Task directions >> Your answer should consist of each line from the data below that contains "r²SCAN".

Saved entries:
Computed values

SrCuF4 in I4/mcm
functional: HSE06
remark: without scattering by spins
HSE06 lattice thermal conductivity in the a direction at 300 K from the phonon BTE: 3.49 W m⁻¹ K⁻¹
b-axis lattice thermal conductivity at 300 K (HSE06, phonon BTE): 3.49 W m⁻¹ K⁻¹
lattice thermal conductivity along the c axis at 300 K (BTE, HSE06): 3.64 W m⁻¹ K⁻¹
average lattice thermal conductivity without isotope scattering at 300 K from the Boltzmann transport equation using HSE06: 3.54 W m⁻¹ K⁻¹
lattice thermal conductivity along the most conductive direction at 300 K from the Boltzmann transport equation with HSE06: 3.64 W m⁻¹ K⁻¹

Y5Zn2Sb in I4/mcm
functional: r2SCAN
cell volume per atom: 26.2 A^3/atom

HfZr2Ni in Cmcm
functional: r2SCAN
shear modulus μ: 39 GPa
elastic modulus (E): 104 GPa

CaNi3 in R-3m, (0001) face, sites: 1
functional: RPA, on RPBE's structures
adsorption energy of CO in the random phase approximation: -2.00 eV

Al4SiC4 in P63mc
functional: a calculation of effective masses (r²SCAN on HSE06's structure, without spin-orbit coupling)
energy separation between the CBM and the opposite-spin conduction band edge: 0.00 eV
energy separation to the next conduction band at the CBM: 0.27 eV
minimum VB1–VB2 splitting over states near the VBM: 0.00 eV
hole effective mass in the lightest direction: 1.70 mₑ
effective hole mass mh* along the direction of largest mass: 16.91 mₑ
magnitude of the exchange splitting of the valence band edge: 0.00 eV

Pd2NbAl in P4/mmm, (102) face
functional: r2SCAN
electron work function: 4.80 eV

pyrochlore Lu2Ti2O7 in Fd-3m
functional: HSE06
magnetic moment: 0.00 Bohr magnetons per atom

SrNdGaO4 in I4mm, (101) face
functional: r2SCAN
remark: may be polar
surface energy: 1.31 J m-2

Ni4Ge3Si in P21/m, (103) face, non-spin-polarized
functional: r2SCAN
surface energy: 1.66 J m-2

ZnAuGaS3 in P1
functional: r²SCAN+rVV10
magnetic moment: 0.00 Bohr magnetons per atom

ScCu3 in Pmmn
functional: r2SCAN
cell volume per atom: 13.9 A^3/atom

AgZn2GaSe4 in I-42m, (110) face
functional: r²SCAN+rVV10
surface energy: 0.51 J m-2

TaNi6In in P63/mmc
functional: r²SCAN+rVV10
density: 11.11 g/cm^3
cohesion energy: 5.21 eV/atom
density of states at the Fermi energy: 0.182 per eV per atom

wolframite-type MgWO4, (010) face
functional: r2SCAN
IP: 7.31 eV

Zr3Si in P42/n
functional: r2SCAN
minimum directional plasma frequency: 1.38 eV
maximum directional plasma frequency ωp,max: 1.72 eV
a-axis plasma energy ħω_p: 1.38 eV
b-axis plasma frequency: 1.38 eV
unscreened plasma frequency along c: 1.72 eV
root-mean-square band velocity at EF: 1.29 10⁵ m/s

colquiriite-type LiCaCrF6
functional: HSE06
remark: without scattering by spins
HSE06 lattice thermal conductivity in the a direction at 300 K from the phonon BTE: 3.78 W m⁻¹ K⁻¹
b-axis lattice thermal conductivity at 300 K (HSE06, phonon BTE): 3.78 W m⁻¹ K⁻¹
lattice thermal conductivity along the c axis at 300 K (BTE, HSE06): 3.74 W m⁻¹ K⁻¹
average lattice thermal conductivity without isotope scattering at 300 K from the Boltzmann transport equation using HSE06: 3.78 W m⁻¹ K⁻¹
lattice thermal conductivity along the most conductive direction at 300 K from the Boltzmann transport equation with HSE06: 3.78 W m⁻¹ K⁻¹

SrW2O6 in C2/m, start: r²SCAN
functional: G0W0 from r²SCAN
minimum direct G0W0 band gap (r2SCAN starting point): 3.15 eV
r2SCAN-based G0W0 direct–fundamental gap difference: 0.09 eV

Sr2Nb5O9 in P4/mmm
functional: r2SCAN
ΔHf: -2.79 eV/atom

Hf2GaN in P63/mmc
functional: Eliashberg theory (on r²SCAN's linear response, with PBEsol's spin-orbit correction)
r2SCAN electronic specific heat coefficient γ, including any spin-orbit correction: 3.91 mJ/(mol K²)
anisotropic Eliashberg Tc (r2SCAN, with any spin-orbit correction): 0.5 K
electron-phonon coupling constant λ: 0.40
superconducting critical temperature Tc from the isotropic Eliashberg equations: 0.3 K
r2SCAN London penetration depth λL in the clean limit, including any SOC correction: 56 nm
r2SCAN superconducting coherence length in the clean limit, including any spin-orbit correction: 1759 nm

KSnIO6 in P312
functional: HSE06
calculated smallest valence-to-conduction band separation at the same k-point: 4.43 eV
density: 4.35 g/cm^3
E_compound − E_competing phases: 25 meV per atom

MoAlB MAB phase in Cmcm
functional: r²SCAN with spin-orbit coupling
signed inversion gap at the r2SCAN level (positive if normal, negative if inverted): -0.32 eV

Ga2Te5 in C2/m
functional: HSE06
calculated smallest valence-to-conduction band separation at the same k-point: 1.22 eV
observed: Ga2Te5 (I4/m): smallest direct gap 1.36 eV (film, optical absorption corrected for scattering)

In2Sn3Bi2 in Pnnm
functional: r²SCAN+rVV10
Ep,mid/Ep,max of the three principal plasma energies: 0.75
integrated solar absorptance A_sol of an optically flat surface: 17 %
visible light transmittance of a film 200 nm thick: 0.00 %
plasmonic figure of merit −ε′/ε″ at 555 nm: 1.60
reflectance at 555 nm: 83 %
polarization contrast in reflectance at 555 nm: 7 points

CuV6O15 in P1
functional: r²SCAN+U
shear modulus μ: 45 GPa
elastic modulus (E): 115 GPa

TmMn6Sn6 in P6/mmm
functional: Meep, on r²SCAN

Response >>
functional: a calculation of effective masses (r²SCAN on HSE06's structure, without spin-orbit coupling)
functional: r²SCAN+rVV10
functional: r²SCAN+rVV10
functional: r²SCAN+rVV10
SrW2O6 in C2/m, start: r²SCAN
functional: G0W0 from r²SCAN
functional: Eliashberg theory (on r²SCAN's linear response, with PBEsol's spin-orbit correction)
functional: r²SCAN with spin-orbit coupling
functional: r²SCAN+rVV10
functional: r²SCAN+U
functional: Meep, on r²SCAN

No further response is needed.